Dana Gas has swung to a post-tax net loss of US$9 million for the third quarter from the same period last year.
It cited the slump in hydrocarbon prices and a one-off loss of $11m from the sale of an investment in MOL Group.
Patrick Allman-Ward, the chief executive of the Sharjah-based company which made a $38m profit in the third quarter last year, warned shareholders to expect a poor fourth quarter before the firm’s outlook improves.
Post-tax profit at Dana Gas for the first nine months of the year plunged 92 per cent year-on- year to $10m.
Its shares fell 4 fils to Dh0.39 on Sunday. They were trading at Dh1.02 at the start of last year.
Sharjah’s Crescent Petroleum is the largest shareholder in Dana Gas with a 21 per cent stake.
Dana Gas also reported that it sold its remaining stake in MOL Group, the Hungarian oil and gas company which bought 10 per cent of Dana’s Pearl Petroleum asset in the Kurdish region of Iraq in 2009.
Dana Gas booked a $4m loss in the third quarter from the sale of more than 1 million shares at $48.03, and sold the remaining stake of just over 65,000 shares at $44.79 for a loss that will be realised in the fourth quarter.
Mr Ward said Dana Gas’s Zora gasfield project (to deliver gas from offshore to supply Sharjah) was delayed by harder than expected drilling and the slow delivery of the onshore processing plant.
That project is now expected to start delivering gas by the end of the year, about six months late. Mr Allman-Ward said he expected the Zora gasfield to contribute gross annual revenue of about $58m.
Meanwhile, Dana Gas has cut its costs by more than 10 per cent, which includes job losses. A company spokesman declined to specify where the jobs were cut, other than saying that they were from its Sharjah headquarters and the Egyptian field operations.
In Egypt, there was a bright spot for Dana Gas, where it has reported finding additional gas in its Nile Delta exploration acreage. Mr Allman-Ward said there were good results from two wells on the Balsam gasfield and that initial indications point to the addition of 165 billion cubic feet of gas to proven and probable reserves, equivalent to about 28 million barrels of oil. So called “2p” reserves in Egypt stood at 113 million barrels of oil at the end of last year.
This would mean that gas output in Egypt should reverse the 21 per cent decline in the latest quarter and “increase significantly” next year, said Mr Allman-Ward.
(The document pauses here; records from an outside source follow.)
Estimated by a model fitted to DFT

At the ML-estimated HSE06 hybrid DFT level, a carbon-on-nitrogen substitution neighboring a vanadium interstitial in β-silicon nitride in P6_3/m, No. 176 shows an E_bind (positive = bound) for (C_{N}-vanadium_{i}) (q = +1) from C_{N} (q = -1) + vanadium_{i} (q = +2) of 2.36 eV.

These calculated values have been blurred a little, so none is exact.

System: the phosphorus dopant replacing silicon at film site 13, next to 6 Ti and 1 Si atoms, in sample 8 of an amorphous Ti0.50Si0.50 contact to silicon; functional: approximate r2SCAN (Ansatz, unrelaxed, k points: 2); ΔSBH for electrons: 0.05 eV.
In the approximate r2SCAN (VASP, relaxed) description of the Sb-doped a-Ti0.62(Si,Ge)0.38/Si0.5Ge0.5 interface (sample 3, dopant on Si site 1 in layer 1, coordination 3 Ti + 2 Ge + 1 Si), the ΔSBH for electrons is 0.19 eV.
Estimated ΔSBH for electrons for the gallium impurity occupying silicon site 3 in plane 3, surrounded by 4 Si, at an amorphous Ni0.50Si0.50 contact on silicon (sample 4) (approximate r2SCAN (VASP, unrelaxed)): 0.4 eV.
Here the ΔSBH for electrons for B for Si in plane 2 (site 4, with 1 Ti and 4 Si as neighbours) at a contact of amorphous Ti0.33Si0.67 on Si, sample 1 is given by approximate r2SCAN (Ansatz, unrelaxed) as about 0.21 eV.
Turning to the Ga-doped a-Ti0.62(Si,Ge)0.38/Si0.5Ge0.5 interface (sample 3, dopant on Si site 1 in layer 1, coordination 3 Ti + 2 Ge + 1 Si), the approximate r2SCAN (VASP, relaxed, k points: 4) ΔSBH for electrons amounts to about -0.06 eV.
Approximate r2SCAN (VASP, unrelaxed) ΔSBH for electrons for Sb for Si in plane 4 (site 1, with 1 Ge and 3 Si as neighbours) at a contact of amorphous Ti0.33(Si,Ge)0.67 on Si0.5Ge0.5, sample 4: -0.64 eV.
Question: For Sb substituting for Si in atomic layer 2 of the interface between amorphous Ti0.50Si0.50 and Si (site 3, coordinated by 2 Ti and 3 Si, sample 23), what is the ΔSBH for electrons in approximate r2SCAN (VASP, relaxed)? Answer: -0.19 eV.

Machine-learning estimates, not calculations

baddeleyite-type HfO2, complex formed by Si substituting for Hf and As substituting for O (SiHf–AsO) / ML-HSE / binding energy Eb for As_O^••••••• + Si_Hf^× → (As_O–Si_Hf)^••••••• (energy cost of separating the pair) 2.82 eV
theta-Al2O3 in C2/m, Ba on Al's site next to Hf on Al's site / ML-predicted HSE / binding energy Eb for EF at the CBM (energy cost of separating the pair) 0.06 eV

Machine-learning estimates, not calculations

## Cmce BaSiN2(010) on Pcca BiGaO3(001)
ML-estimated r2SCAN+rVV10 results
work of separation: 0.59 J m-2

## P-6m2 MoP(10-10) on F-43m TmNiSb(100)
ML-estimated r2SCAN+rVV10 results
remark: this method failed a lab check: work of separation
work of separation: 2.55 J m-2

## P63/mmc Cr2AlC(10-10) on P42/mnm MnO2(100)
ML-estimated r2SCAN+rVV10 results
remark: this method failed a lab check: work of separation
work of separation: 2.22 J m-2

## Nb2B3(111) on top of Nb2C(100)
ML-estimated r2SCAN+rVV10 results
work of separation: 4.28 J m-2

Estimates for ideal, clean interfaces

1. Bi(01-12) (R-3m) on top of Te2SO7(010) (Pmn2_1): surrogate r2SCAN+rVV10 (remark: this method failed a lab check: work of separation) separation work 0.1 J/m2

There are also further promising exploration areas in Egypt, including the deepwater Block 6 where Dana Gas has acquired “very exciting” seismic data in recent months, and Block 3, which it is exploring with BP.
Dana Gas has cut $5m in costs this year and Mr Allman-Ward said it was planning to trim a further 10 per cent from operating expenses next year.
But despite some progress, the company’s key problems persist – the back payments owed by its principal host governments – Egypt and the Kurdish Regional Government (KRG) – are still mounting. The combined arrears exceeded $1 billion at the end of the quarter, compared with $992m at the end of last year.
Although Egypt’s government reached a deal with Dana Gas at the end of last year to clear the back payments and made payments of $53m this year, the amount that Cairo owes Dana Gas has risen to $252m, from $233m at the end of last year.
Mr Allman-Ward said he expected the plan to remain on track for the arrears to be cleared by 2018 as gas output volumes rise there, although stipulating that Dana Gas’s capital expenditure to further develop gasfields would depend on the rate of payments from the government.
However, the situation with the KRG remains intractable. Despite arbitration rulings in favour of Dana Gas this year, the arrears have exceeded $800m and continue to rise.
Mr Allman-Ward reiterated the willingness of Dana Gas, and its partners, to settle and invest more to tap into the vast gas reserves on the two main assets there, which would cover all of the region’s gas needs, as well as supply significant exports via Turkey.